Specifying input and output:

$ pixz < foo.tar > foo.tpxz     # Same as 'pixz foo.tar foo.tpxz'
$ pixz -i foo.tar -o foo.tpxz   # Ditto. These both work for -x, -d and -l too, eg:

$ pixz -x -i foo.tpxz -o foo.tar file1 file2 ... # Extract the files from foo.tpxz into foo.tar

$ pixz foo.tar                  # Compress it to foo.tpxz, removing the original
$ pixz -d foo.tpxz              # Extract it to foo.tar, removing the original


Other flags:

$ pixz -1 foo.tar           # Faster, worse compression
$ pixz -9 foo.tar           # Better, slower compression 

$ pixz -t foo.tar           # Compress but don't treat it as a tarball (don't index it)
$ pixz -d -t foo.tpxz       # Decompress foo, don't check that contents match index
$ pixz -l -t foo.tpxz       # List the xz blocks instead of files

WARNING: Running pixz without the -t flag will cause it to treat the input as a tarball, as long as it looks vaguely tarball-like. This means if the file starts with at least 1024 zero bytes, pixz will assume it's empty, and truncate the output!

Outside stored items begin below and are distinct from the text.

DFT results

| compound | space group | system | method | remark | lowest optical phonon at the zone centre (negative if imaginary) [cm⁻¹] |
|---|---|---|---|---|---|
| rhombohedral BaSrTe2 | R3m | - | PBEsol+D3(BJ) | - | 83.50 |
| monoclinic Cu2CoSiS4 | Pc | - | PET-OMat-S (machine-learned potential) | not the ground state | 64.16 |
| tetragonal Pb2CdSnTe4 | P4mm | (110) in-plane biaxial strain of -2.4% | DFT (r2SCAN) | - | -47.38 |
| tetragonal Ta3ZrW2 | P4/mmm | uniaxial strain ε = +1% along [001] | EAM (force field) | - | 78.10 |
| tetragonal Hf3Te2 | I4/mmm | (001) in-plane biaxial strain of +1.5% | vdW-DF-C09 | - | 65.60 |
| tetragonal Sc2NbZn | P4/mmm | (100) in-plane biaxial strain of -2.4% | DFT (PBEsol) | - | 118.9 |
| trigonal Sc5FeTe6 | P-31m | - | DFT (PBEsol) | - | 32.69 |
| tetragonal CeOsSi3 | I4mm | - | optPBE-vdW | - | 103.3 |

If your input files aren't tarballs, run with -t or face possible data-loss.


Compare to:
    plzip
        * About equally complex, efficient
        * lzip format seems less-used
        * Version 1 is theoretically indexable...I think
    ChopZip
        * Python, much simpler
        * More flexible, supports arbitrary compression programs
        * Uses streams instead of blocks, not indexable
        * Splits input and then combines output, much higher disk usage 
    pxz
        * Simpler code
        * Uses OpenMP instead of pthreads
        * Uses streams instead of blocks, not indexable
        * Uses temp files and doesn't combine them until the whole file is compressed, high disk/memory usage

Comparable tools for other compression algorithms:
    pbzip2
        * Not indexable
        * Appears slow
        * bzip2 algorithm is non-ideal
    pigz
        * Not indexable
    dictzip
        * Not parallel


Requirements:
    * libarchive 2.8 or later
    * liblzma 4.999.9-beta-212 or later (from the xz distribution)